Instructions for the task:
Answer these questions about the text passage below, giving each answer on its own line:
(a) According to the text passage, what mass do the zero modes of all the fermionic fields and of the scalars h¹ and h² have?
(b) Under what condition do the zero modes of ψ₁ and ψ₂ turn out to be massless as well?
(c) What does the hypercolor group SU(N)_HC describe?

(Beginning of Text passage)

Particularly, zero modes of all the fermionic fields in (\ref{2.3}) and
those of the scalars $h^{1}$ and $h^{2}$ have a masses $\frac{q}{R_{C}}$,
where $q$ are the corresponding $R$ charges, while the zero modes of the
gauge fields $A^{m}$ and adjoint scalar $\left( \Sigma +iA^{4}\right) $ are
massless. Nevetheless, the latter picks up the mass of the order of $\sim 
\frac{1}{R_{C}}$ radiatively since the supersymmetry is broken by the above
Scherk-Schwarz compactification, so that in general only gauge fields $A^{m}$
are left to be massless. However, if the $R$ charges of the superfields $H$
and $H^{c}$ are equal ($q_{H}=q_{H^{c}}$) then, as one can quickly confirm
from (\ref{2.3}), the zero modes of $\psi _{1}$ and $\psi _{2}$ happen to be
massless as well. Note also that for the composite operators containing the
above superfields the $R$ charge assignment, and thus the spectrum of the
massless zero modes, can be rather different. This is a key point we will
use below in the construction of composite models of quarks and leptons.

\section{One-generation composite model}

Let us consider $N=1$ supersymmetric $G\otimes SU(N)_{HC}$ gauge theory in
5D, where $G$ is a gauged part of some hyperflavor symmetry $G_{HF}$, which
includes all the observed symmetries (color $SU(3)_{C}$ and electroweak $%
SU(2)_{W}\otimes U(1)_{Y}$, or grand unified symmetry $SU(5)$ etc), and $%
SU(N)_{HC}$, which describes hypercolor interactions responsible for the
formation of hypercolorless bound states from preons. We assume that the
preons and anti-preons are resided in the 5D hypermultiplets ${\cal P}%
=(P,P^{c})$ and transform under hypercolor gauge group $SU(N)_{HC}$ as its
fundamental ($P\sim N$) and anti-fundamental ($P^{c}\sim \overline{N}$)

(End of Text passage)
(Beginning of Given records)

scalar-relativistic Hartree-Fock gives an isolated pair of neutral Ag and Pt atoms (lowest electronic state found, head-on collision, by centre-of-mass energy) (remark: not checked against measurements; lacks spin-orbit coupling, which matters here) a closest-approach distance at 1 eV of 2.165 angstrom, a closest-approach distance at 3 eV of 2.018 angstrom, a closest-approach distance at 10 eV of 1.781 angstrom, a closest-approach distance at 30 eV of 1.529 angstrom and a closest-approach distance at 100 eV of 1.239 angstrom.
r²SCAN predicts that an O atom (bonded to 1 Ga and 2 Zn at 1.80 to 1.95 Å) in InGaZnO4 with an amorphous structure (defect-free, quenched sample 2) (remark: such values missed their lab check; a learned potential made the glass) has a ¹⁷O C_Q of 5.00 MHz and an EFG asymmetry parameter η of 0.41.
r2SCAN+rVV10 predicts that the band of the N-H stretch of hydrogen-bonded NH2 bonded to Hf and Si (one mode per cell) at the reacting site after the step N-H* + Hf(OMe)4 → N-Hf(OMe)3* + MeOH on β-Si3N4(0001) covered with NH2 (6.0 nm⁻²) and NH (6.0 nm⁻²) (1.5 nm² cell) (remark: such values missed their lab check in r2SCAN+rVV10; the product may have lower forms) has a ν̃_harm of 3334 cm-1 and a ν̃_harm with H replaced by ²H of 2421 cm-1.
PBEsol (partly with r2SCAN force constants) + T-matrix and Boltzmann transport predicts that a substitutional Sc impurity in diamond (C) (charge -1, no free-carrier scattering, 1e20 defects/cm³) (remark: the same calculation in r2SCAN missed its lab check on dopants that give free carriers; from a small supercell, whose images affect the defect strongly) has an avg. phonon-defect scattering rate (ΔM only, f = 4 THz) of 0.40 ns⁻¹, an avg. phonon-defect scattering rate (ΔM only, f = 6 THz) of 2.8 ns⁻¹, an avg. phonon-defect scattering rate (ΔM only, f = 8 THz) of 14 ns⁻¹, an avg. phonon-defect scattering rate (ΔM only, f = 12 THz) of 260 ns⁻¹, an avg. phonon-defect scattering rate (ΔM only, f = 16 THz) of 99 ns⁻¹ and an avg. phonon-defect scattering rate (ΔM only, f = 24 THz) of 73 ns⁻¹.
r2SCAN ΔSCF on r2SCAN+rVV10 geometries gives a surface O atom (bonded to Si, and to Si of the adsorbate; 0.1 Å above the adsorbate-free surface's top heavy atom) beside the adsorbed product of the step O-Si(SiCl3)Cl2* + H2O → O-Si(SiCl3)Cl(OH)* + HCl (earlier: Si2Cl6 binds at O-H and loses Cl as HCl; SiCl3 = trichlorosilyl) on α-cristobalite SiO2 (101) with silanol number αOH = 4.9 nm⁻² (single silanols) (coverage 0.61 per nm²) (remark: its lab check passed, but had no case like this; the product may have lower forms) an O 1s binding energy (referenced to the vacuum level of the adsorbate-free surface, calibrated to one measured line) of 538.08 eV, a ΔBE(O 1s) vs. the substrate peak of 0.11 eV, an O 1s core-level shift excluding final-state screening, relative to the same line of the substrate of 0.30 eV and a relaxation contribution to the O 1s chemical shift with respect to the substrate peak of -0.19 eV.
rev-vdW-DF2 gives substitutional Cu on one Si site 3.2 Å below the Si-terminated Mo3Si(110) surface a vertical offset of Cu above the highest atoms of the clean substrate of -3.23 angstrom, an off-centre displacement of the copper atom of 0.01 angstrom, a shortest Cu–Mo distance of 2.64 angstrom, a Bader net atomic charge Q(Cu) of -0.41 e and a maximum host-atom displacement Δr_max of 0.03 angstrom.
r2SCAN+rVV10 predicts that a surface Al atom (bonded to 3 O, and to Cl of the adsorbate; 0.6 Å above the adsorbate-free surface's top heavy atom; one of 3 alike) beside reacted PCl3 (split into P (on O) and 3 × Cl (on Al)) on clean α-Al2O3(0001) slab (coverage 0.73 per nm²) (remark: other products may be lower) has a shortest Al-O bond distance of 1.71 angstrom, a longest Al–O bond of 1.94 angstrom and a length of the Al-Cl bond to the adsorbed species of 2.10 angstrom.
DD-RSH-CAM gives a Ce-on-Hf substitution in o-HfO2 in Pca21 (remark: less sure for a partly filled d or f shell; not checked against measurements) an acceptor ionization energy (0/-) of 4.32 eV and a trap depth Ec − Et (0/-) of 2.78 eV.
ωB97M-V/SMD//B3LYP-D4 with 12 explicit outer waters and a learned potential's vibrations predicts that the aqueous conversion of [Sn(C2H3O2)(OH)3(H2O)2] (octahedral, singlet, ligand bound by 1 carboxyl O) to [Sn(C2H3O2)(OH)3(H2O)] (octahedral, singlet, ligand bound by 2 carboxyl O) (balanced by liquid water; ligand, in any protonation state: acetate) (remark: not checked against measurements; unsure by about 10 kJ/mol) has a change in standard Gibbs free energy at 25 °C of 10.0 kJ/mol.
ωB97M-V//ωB97X-D3(BJ) predicts that gaseous AsH(SH) (name: hydrido(sulfanyl)arsenic) (remark: not checked against measurements) has an AEA of 1.36 eV.
rev-vdW-DF2//r2SCAN+rVV10 predicts that the reaction Sn* + 4 F* + H2(g) → Sn vacancy + SnHF3(g) + HF(g) at a top Sn atom (originally bonded to 6 F) on SnF4(001) (1.65 nm² cell) (remark: r2SCAN+rVV10 missed its lab check on which materials etch) has an overall energy of reaction per atom etched of 3.35 eV.
r2SCAN+rVV10 predicts that SiH3(NMe2) adsorbed on Ru(0001), with a full layer of H in fcc hollows (coverage 0.99 per nm², intact) (remark: not checked against measurements) has an Ead (negative values indicate attraction to the surface) of -0.68 eV.
rev-vdW-DF2 gives the transformation of surface-bound Mo(NH)F6 into surface-bound Mo(HF)NF5 on the Mo/N-terminated (001) facet of β-phase Mo2N (remark: a reactant or product has no intact minimum; further bonds break past the saddle) a transition-state N–H bond length for the bond being broken of 1.23 angstrom, a TS F···H distance (bond formation) of 1.21 angstrom, a ν‡ (magnitude of the imaginary frequency, fixed slab) of 973 cm-1, a total net Bader charge of the adsorbed species in the TS geometry of -1.75 e and a ΔE_ZPE‡ for the forward reaction of -0.12 eV.
DD-PBE0 on HSE06 geometries gives C at an interstitial site in c-Si (charge +1, spin 1/2, about C2v symmetry, nucleus: Si with 1 C at 1.77 Å and 2 Si at 2.29 Å, 1.77 Å from the atom with the most spin) a net spin within the atom's Voronoi cell of 0.012 electrons.
r2SCAN+rVV10 gives Sc-Nb co-doped Pbcn HfO2 (3.12 cat.% Sc, 3.12 cat.% Nb) (stress-free, one quasi-random Hf30ScNbO64 cell) (remark: not checked against measurements) a shortest edge length of the pseudo-cubic unit cell of 4.894 angstrom, an intermediate axis length of the pseudocubic unit cell of 5.199 angstrom and a longest pseudocubic lattice constant of 5.711 angstrom.
a collision-limit estimate on PBE0-D3(BJ) gives the gas-phase reaction InF3(NHMe2) → InF3 + HNMe2 (remark: not checked against measurements) an upper limit of log10 k∞ (k∞ in s⁻¹) at 200 °C of 0.8, an upper limit of log10 k∞ (k∞ in s⁻¹) at 300 °C of 3.8 and an upper limit of log10 k∞ (k∞ in s⁻¹) at 400 °C of 5.9.
r2SCAN-D4//ωB97X-D3(BJ) gives the gas-phase dissociation AuH → Au + H (remark: not checked against measurements) a ΔE_diss(0 K) of 3.23 eV.
r²SCAN predicts that a Be-on-Al substitution in zinc-blende AlP (charge -1) has a diagonal element of the isotropic on-site force-constant matrix of Be of 7.0 eV/Å².
rev-vdW-DF2 predicts that *CHCHCHCHCHO + *O → *CHCCHCHCHO + *OH on Mo(110) (remark: this method missed its lab check) has an activation energy Ea (reference: reactants adsorbed separately) of 1.65 eV.
transition-state theory on optB88-vdW//r2SCAN+rVV10 gives MoCl5 adsorbed on a full inhibitor layer of 1,2,4-triazole (bound by triazole → C2H3N3*; 2.7 per nm²), less one molecule per cell, on W(110) (clean surface) (1.48 nm² cell, gas at 10 Pa) (remark: not checked against measurements; with estimated vibrations) a common logarithm of the fraction of sites occupied by the intact molecule at equilibrium at 400 °C, disregarding reactions of 0.0.
HSE06 on r2SCAN+rVV10 geometries gives polar orthorhombic (Pca21) Hf0.5Zr0.5O2 with Sm on 6.25% of the cation sites and compensating vacancies on 1.56% of the O sites (stress-free, one quasi-random Hf15Zr15Sm2O63 cell, uniform polarization reversal with the polar and spacer layers swapping roles) (remark: 4f levels left out) a computed bandgap (at the transition state) of 5.13 eV.
PBEsol gives the band of the scissor of NH2 bonded to Al and Hf (one mode per cell) at the reacting site after the step N-H* + Hf(NEtMe)4 → N-Hf(NEtMe)3* + HNEtMe on AlN(10-10) with all Al on-top sites singly occupied by NH2 and all N on-top sites by H (0.9 nm² cell) (remark: not checked against measurements; the product may have lower forms) an integrated IR absorption intensity per cell, polarised along the surface normal of 0.1 km/mol.
CCSD(T)//ωB97X-D3(BJ) predicts that the gas-phase dissociative ionization e⁻ + IrMeCl → IrCl⁺ + CH3 + 2 e⁻ (remark: not checked against measurements; a ground state's spin is unsure) has a thermodynamic energy threshold E_thr at 0 K of 11.71 eV.
ωB97X-D3(BJ) predicts that gaseous AgCl(NH3)⁻ (doublet, in loosely held pieces, anion of: amminechlorosilver) has a r(Ag-Cl) of 2.479 angstrom and a r(Ag-N) of 3.468 angstrom.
Computed values

An O atom (bonded to 2 In and 1 Ga; 2.83 Å from the defect) at interstitial H (charge -1; as H on metal; nearest metals In at 1.9 Å, In at 2.0 Å, In at 3.6 Å, In at 3.7 Å and In at 3.7 Å) in low-density amorphous InGaZnO4 (5.53 g/cm³) was studied in r2SCAN (remark: such values missed their lab check; a learned potential made the glass; usually not the lowest form at this charge), where its ¹⁷O QCC (C_Q) equals 4.34 MHz and its EFG asymmetry parameter η equals 0.33.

Calculated properties

r2SCAN+SOC gives K3NaBr4 in Cmmm a hole-band spin splitting of 0.00 meV, a valence-band spin-splitting coefficient α of 0.00 eV Å, a spin-orbit-induced spin splitting in the conduction band of 0.00 meV and a spin-splitting parameter α of the conduction band of 0.00 eV Å.
r2SCAN+SOC gives trigonal TlRuAcH6 in P3m1 a hole-band spin splitting of 44 meV and a spin-orbit-induced spin splitting in the conduction band of 29 meV.
r2SCAN+SOC gives monoclinic CeK2Se3 in C2/m a hole-band spin splitting of 0.00 meV, a valence-band spin-splitting coefficient α of 0.00 eV Å, a spin-orbit-induced spin splitting in the conduction band of 0.00 meV and a spin-splitting parameter α of the conduction band of 0.00 eV Å.
r2SCAN+SOC gives monoclinic C13H8F2O in C2/c a hole-band spin splitting of 0.00 meV, a valence-band spin-splitting coefficient α of 0.00 eV Å, a spin-orbit-induced spin splitting in the conduction band of 0.00 meV and a spin-splitting parameter α of the conduction band of 0.00 eV Å.
r2SCAN+SOC predicts that tetragonal ZnSe in P42/mnm has a hole-band spin splitting of 0.00 meV, a valence-band spin-splitting coefficient α of 0.00 eV Å, a spin-orbit-induced spin splitting in the conduction band of 0.00 meV and a spin-splitting parameter α of the conduction band of 0.00 eV Å.
r2SCAN+SOC predicts that trigonal SiH in P-3m1 has a hole-band spin splitting of 0.00 meV, a valence-band spin-splitting coefficient α of 0.00 eV Å, a spin-orbit-induced spin splitting in the conduction band of 0.00 meV and a spin-splitting parameter α of the conduction band of 0.00 eV Å.
r2SCAN+SOC gives SrBiCuS3 in P21/m a hole-band spin splitting of 0.00 meV, a valence-band spin-splitting coefficient α of 0.00 eV Å, a spin-orbit-induced spin splitting in the conduction band of 0.00 meV and a spin-splitting parameter α of the conduction band of 0.00 eV Å.
r2SCAN+SOC predicts that scheelite-type ScLiF4 has a hole-band spin splitting of 0.00 meV, a valence-band spin-splitting coefficient α of 0.00 eV Å, a spin-orbit-induced spin splitting in the conduction band of 0.00 meV and a spin-splitting parameter α of the conduction band of 0.00 eV Å.
r2SCAN+SOC gives triclinic C24H16Cd2N18 in P-1 a hole-band spin splitting of 0.00 meV, a valence-band spin-splitting coefficient α of 0.00 eV Å, a spin-orbit-induced spin splitting in the conduction band of 0.00 meV and a spin-splitting parameter α of the conduction band of 0.00 eV Å.
r2SCAN+SOC predicts that orthorhombic CdRb2Br3Cl in Immm has a hole-band spin splitting of 0.00 meV, a valence-band spin-splitting coefficient α of 0.00 eV Å, a spin-orbit-induced spin splitting in the conduction band of 0.00 meV and a spin-splitting parameter α of the conduction band of 0.00 eV Å.
r2SCAN+SOC gives Na2CdBr4 in Cmmm a hole-band spin splitting of 0.00 meV, a valence-band spin-splitting coefficient α of 0.00 eV Å, a spin-orbit-induced spin splitting in the conduction band of 0.00 meV and a spin-splitting parameter α of the conduction band of 0.00 eV Å.
r2SCAN+SOC predicts that CaLaON in P4/mmm has a hole-band spin splitting of 0.00 meV, a valence-band spin-splitting coefficient α of 0.00 eV Å, a spin-orbit-induced spin splitting in the conduction band of 0.00 meV and a spin-splitting parameter α of the conduction band of 0.00 eV Å.
r2SCAN+SOC gives triclinic C10H10F6N2PPd in P-1 a hole-band spin splitting of 0.00 meV, a valence-band spin-splitting coefficient α of 0.00 eV Å, a spin-orbit-induced spin splitting in the conduction band of 0.00 meV and a spin-splitting parameter α of the conduction band of 0.00 eV Å.
r2SCAN+SOC gives monoclinic AgYTeSe in P21 a hole-band spin splitting of 7 meV, a valence-band spin-splitting coefficient α of 0.26 eV Å and a spin-orbit-induced spin splitting in the conduction band of 8 meV.
r2SCAN+SOC predicts that monoclinic YAgLi2Br6 in C2 has a hole-band spin splitting of 0.00 meV and a spin-orbit-induced spin splitting in the conduction band of 0.00 meV.
r2SCAN+SOC predicts that Ag4SF in P-1 has a hole-band spin splitting of 0.00 meV, a valence-band spin-splitting coefficient α of 0.00 eV Å, a spin-orbit-induced spin splitting in the conduction band of 0.00 meV and a spin-splitting parameter α of the conduction band of 0.00 eV Å.
r2SCAN+SOC gives triclinic C14H12ClNO2 in P-1 a hole-band spin splitting of 0.00 meV, a valence-band spin-splitting coefficient α of 0.00 eV Å, a spin-orbit-induced spin splitting in the conduction band of 0.00 meV and a spin-splitting parameter α of the conduction band of 0.00 eV Å.
r2SCAN+SOC gives hexagonal TiRb2F6 in P63mc a hole-band spin splitting of 4 meV and a spin-orbit-induced spin splitting in the conduction band of 0.00 meV.
r2SCAN+SOC gives InGaZrBr6 in P-31c a hole-band spin splitting of 0.00 meV, a valence-band spin-splitting coefficient α of 0.00 eV Å, a spin-orbit-induced spin splitting in the conduction band of 0.00 meV and a spin-splitting parameter α of the conduction band of 0.00 eV Å.
r2SCAN+SOC predicts that rhombohedral La2C3N6 in R-3c has a hole-band spin splitting of 0.00 meV, a valence-band spin-splitting coefficient α of 0.00 eV Å, a spin-orbit-induced spin splitting in the conduction band of 0.00 meV and a spin-splitting parameter α of the conduction band of 0.00 eV Å.
r2SCAN+SOC gives monoclinic C14H15ClN2 in P21 a hole-band spin splitting of 0.00 meV and a spin-orbit-induced spin splitting in the conduction band of 0.00 meV.
r2SCAN+SOC gives Na3Ca2PaTe6 in C2/m a hole-band spin splitting of 0.00 meV, a valence-band spin-splitting coefficient α of 0.00 eV Å, a spin-orbit-induced spin splitting in the conduction band of 0.00 meV and a spin-splitting parameter α of the conduction band of 0.00 eV Å.
r2SCAN+SOC gives rhombohedral Ac2GeAt2 in R-3m a hole-band spin splitting of 0.00 meV, a valence-band spin-splitting coefficient α of 0.00 eV Å, a spin-orbit-induced spin splitting in the conduction band of 0.00 meV and a spin-splitting parameter α of the conduction band of 0.00 eV Å.
r2SCAN+SOC gives triclinic C17H11BCl2F2N2O2 in P-1 a hole-band spin splitting of 0.00 meV, a valence-band spin-splitting coefficient α of 0.00 eV Å, a spin-orbit-induced spin splitting in the conduction band of 0.00 meV and a spin-splitting parameter α of the conduction band of 0.00 eV Å.
r2SCAN+SOC predicts that orthorhombic CuLaBaTeSe2 in Pnma has a hole-band spin splitting of 0.00 meV, a valence-band spin-splitting coefficient α of 0.00 eV Å, a spin-orbit-induced spin splitting in the conduction band of 0.00 meV and a spin-splitting parameter α of the conduction band of 0.00 eV Å.
r2SCAN+SOC gives rhombohedral ordered K0.8Na0.2I in R-3m a hole-band spin splitting of 0.00 meV, a valence-band spin-splitting coefficient α of 0.00 eV Å, a spin-orbit-induced spin splitting in the conduction band of 0.00 meV and a spin-splitting parameter α of the conduction band of 0.00 eV Å.
r2SCAN+SOC gives YSb3O9 in P21/m a hole-band spin splitting of 0.00 meV, a valence-band spin-splitting coefficient α of 0.00 eV Å, a spin-orbit-induced spin splitting in the conduction band of 0.00 meV and a spin-splitting parameter α of the conduction band of 0.00 eV Å.
r2SCAN+SOC gives trigonal Ca2BaTe3 in P-3m1 a hole-band spin splitting of 0.00 meV, a valence-band spin-splitting coefficient α of 0.00 eV Å, a spin-orbit-induced spin splitting in the conduction band of 0.00 meV and a spin-splitting parameter α of the conduction band of 0.00 eV Å.
r2SCAN+SOC gives tetragonal Pa2Ac3N5S2 in I4/mmm a hole-band spin splitting of 0.00 meV, a valence-band spin-splitting coefficient α of 0.00 eV Å, a spin-orbit-induced spin splitting in the conduction band of 0.00 meV and a spin-splitting parameter α of the conduction band of 0.00 eV Å.
r2SCAN+SOC predicts that orthorhombic PbCa3F2 in Cmcm has a hole-band spin splitting of 0.00 meV, a valence-band spin-splitting coefficient α of 0.00 eV Å, a spin-orbit-induced spin splitting in the conduction band of 0.00 meV and a spin-splitting parameter α of the conduction band of 0.00 eV Å.
r2SCAN+SOC predicts that orthorhombic ZrO5S in Pnma has a hole-band spin splitting of 0.00 meV, a valence-band spin-splitting coefficient α of 0.00 eV Å, a spin-orbit-induced spin splitting in the conduction band of 0.00 meV and a spin-splitting parameter α of the conduction band of 0.00 eV Å.
r2SCAN+SOC predicts that cubic He in Fm-3m has a hole-band spin splitting of 0.00 meV, a valence-band spin-splitting coefficient α of 0.00 eV Å, a spin-orbit-induced spin splitting in the conduction band of 0.00 meV and a spin-splitting parameter α of the conduction band of 0.00 eV Å.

(End of Given records)

Finished task:
(a) They have a mass of q/R_C, where q are the corresponding R charges.
(b) The zero modes of ψ₁ and ψ₂ are massless when the R charges of the superfields H and H^c are equal (q_H = q_{H^c}).
(c) SU(N)_HC describes the hypercolor interactions responsible for the formation of hypercolorless bound states from preons.